When a company’s employees start using machine learning, some of them expect to build models immediately with desired results. And although some processes are similar to engineering magic, there are essential non-technical issues that need to be addressed. If you correctly identify these issues and process data with proper quality, then the probability of your project’s successful implementation will greatly increase. The following tips will help to save the time of any manager or engineer leaping into machine learning.
First, ask the right questions — they are the hardest part of the ML world. The goal of any project is to answer the following questions: what is this, who wrote it, what patterns are there, how much will it cost?
Asking specific questions that need to be answered will help you to determine the objective function. Without posing them, your team can waste many hours collecting, cleaning, modelling and result in a useless product. Such failures can reduce the perceived value of machine learning in your company.

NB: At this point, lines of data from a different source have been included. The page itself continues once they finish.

- manganese ditelluride (MnTe$_2$) (space group P6$_3$/mmc): rVV10 (remark: not the ground state) net magnetic moment 1.01 μB per atom
- CeNaS$_2$ (space group R-3m): AM05 net magnetic moment 0.25 μB per atom
- CsCl-type cobalt monosilicide, ε$_{biax}$ = -1.5% in the (001) plane: WC net magnetic moment 0.24 μB per atom
- CoRh$_5$ (space group P4/mmm), 1.5 GPa: DFT (r2SCAN) (remark: doubtful) net magnetic moment 0.00 μB per atom
- PtCo$_5$ (space group Cmmm): hybrid DFT (HSE06) net magnetic moment 1.71 μB per atom
- Au$_5$Cr (space group Cmmm), ε$_{biax}$ = -1.5% in the (001) plane: DFT (PBEsol) net magnetic moment 0.00 μB per atom
- AgCuSe$_4$O$_{10}$ (space group P-1): vdW-DF-C09 net magnetic moment 0.00 μB per atom
- Co$_4$Ti$_4$YDy (space group Cmmm): DFT (r2SCAN) net magnetic moment 0.16 μB per atom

To avoid this, before promoting the project, you must clearly ask the question you want to find the answer to. Then you must determine the objective function (for example, maximise accuracy) that you plan to use for measuring your progress. Even if your first question may not be quite correct, at least you will make progress towards a specific goal.
90% of the effort is collecting and pre-processing data, and only 10% is testing, debugging, and operating the created model. With shallow learning, you must study the information and its technical features and then translate it into a suitable format. Even if you use deep learning, data needs to be studied and transformed in order to get acceptable performance. And although many operations are performed by a few lines of code using libraries, studying the data and checking for suitability is still time-consuming.

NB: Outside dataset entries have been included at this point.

When AsSc2Te (space group P63/mmc) is calculated with PET-OMat-S (machine-learned potential) (remark: without LO-TO splitting), the highest optical phonon frequency at Γ is 252 cm-1.

We ran HSE06 on the Ag-Al compound AgAl4 (space group R-3m) (under uniaxial strain of +1% in the [11-20] direction) (remark: without LO-TO splitting) and found that its highest optical phonon frequency at Γ is 330 cm-1.

We ran PET-OMAD-S (machine-learned potential) on ZrNbW4 (space group F-43m) (remark: without LO-TO splitting) and found that its highest optical phonon frequency at Γ is 278 cm-1.

We ran PBEsol on Ga2SSi (space group I-42d) (remark: without LO-TO splitting) and found that its highest optical phonon frequency at Γ is 407 cm-1.

When Ga3Al2P2Sb3 (space group R3m) is calculated with r2SCAN (remark: without LO-TO splitting), the highest optical phonon frequency at Γ is 423 cm-1.

We ran PET-OMAD-S (machine-learned potential) on anatase titanium(IV) oxide (space group I41/amd) (+1.6% uniaxial deformation along [001], cell otherwise fixed) (remark: without LO-TO splitting) and found that its highest optical phonon frequency at Γ is 606 cm-1. Experiment gives unstrained TiO2 (anatase, I41/amd) a highest zone-centre phonon of 639 cm⁻¹ (powder, Raman).

We ran PBEsol on Ba2Lu2O5 (space group P4/mmm) (-1.5% biaxial strain in the (001) plane) (remark: without LO-TO splitting) and found that its highest optical phonon frequency at Γ is 710 cm-1.

When BeTe (space group P42/mnm) (-1% uniaxial strain along [110]) is calculated with r2SCAN+D4 (remark: without LO-TO splitting), the highest optical phonon frequency at Γ is 511 cm-1. Measurements on BeTe (F-43m) find a highest zone-centre phonon of 461 cm⁻¹ (film, Raman scattering).

We ran PET-MAD-S 1.6 (machine-learned potential) on the Sc-Hf-Zn compound Sc2HfZn (space group P4/mmm) (remark: without LO-TO splitting) and found that its highest optical phonon frequency at Γ is 200 cm-1.

When vacancy-ordered double perovskite rubidium chloroplatinate is calculated with PBEsol (remark: without LO-TO splitting), the highest optical phonon frequency at Γ is 339 cm-1.

We ran PET-OMat-S (machine-learned potential) on Al2In4PSb5 (space group P3m1) (biaxially strained by +3% in the (0001) plane) (remark: without LO-TO splitting) and found that its highest optical phonon frequency at Γ is 303 cm-1.

We ran PET-OMAD-S (machine-learned potential) on the Sr-Ga-Sn-Pb compound Sr3Ga2SnPb (space group Imm2) (remark: without LO-TO splitting) and found that its highest optical phonon frequency at Γ is 245 cm-1.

Function development requires a complete understanding of the business specifics. Proper functions can significantly improve the result, so you cannot just charge a data scientist with solving a problem. People who start using ML in your company must have enough time to prepare and study the data. Mind the effort required to complete the preparatory phase.
Most likely, in the production environment, you do not collect all the data you are hoping for. Therefore, it is better to be prepared in advance that further improvements may be required. So plan the data pre-processing phase with a margin of time for managing expectations.

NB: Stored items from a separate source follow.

DFT results

compound; symmetry; method; result
Cs3PCl6; P21/c; r²SCAN+rVV10; "⟨q_Bader⟩(Cs) 0.87 e; ⟨q_Bader⟩(P) 1.22 e; ⟨q_Bader⟩(Cl) -0.64 e"
triclinic MoPd8Pt2; P-1; r2SCAN meta-GGA; "⟨q_Bader⟩(Mo) 1.17 e; ⟨q_Bader⟩(Pd) -0.06 e; ⟨q_Bader⟩(Pt) -0.33 e"
monoclinic Pt2CuAu; C2/m; r2SCAN meta-GGA; "⟨q_Bader⟩(Pt) -0.18 e; ⟨q_Bader⟩(Cu) 0.43 e; ⟨q_Bader⟩(Au) -0.08 e"
orthorhombic GdSeI; Pmmn; r²SCAN+rVV10; "⟨q_Bader⟩(Gd) 1.87 e; ⟨q_Bader⟩(Se) -1.24 e; ⟨q_Bader⟩(I) -0.63 e"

Machine learning and deep learning produce results based on some kind of mathematical transformation performed with training data. These algorithms can find regularity in data that people are not able to detect. However, the model cannot think and make decisions. It only adjusts values in order to maximise or minimise its objective function. Try this model on a different data set and you will realise how specific its ‘knowledge’ is.
You need to think why the model makes such a conclusion, whether it correlates with real data, and whether there will be unexpected consequences of use. It is important to pay attention to these questions because it is often easier to take the conclusion (i.e. the forecast) of the model and use it without taking into account possible bias. Since the model does not ‘think,’ it will not adapt to your ethics unless you include this clause in the objective function and training data.
Although machine learning tools and techniques are rapidly developing, there is a number of additional considerations that must be taken into account and used as well. Focusing on the right goal, processing the data with the proper quality, evaluating the output results must be done every time you implement a project using machine learning. As the technical capabilities of machines grow exponentially, we all need to promote our machine learning support activities faster and zealously.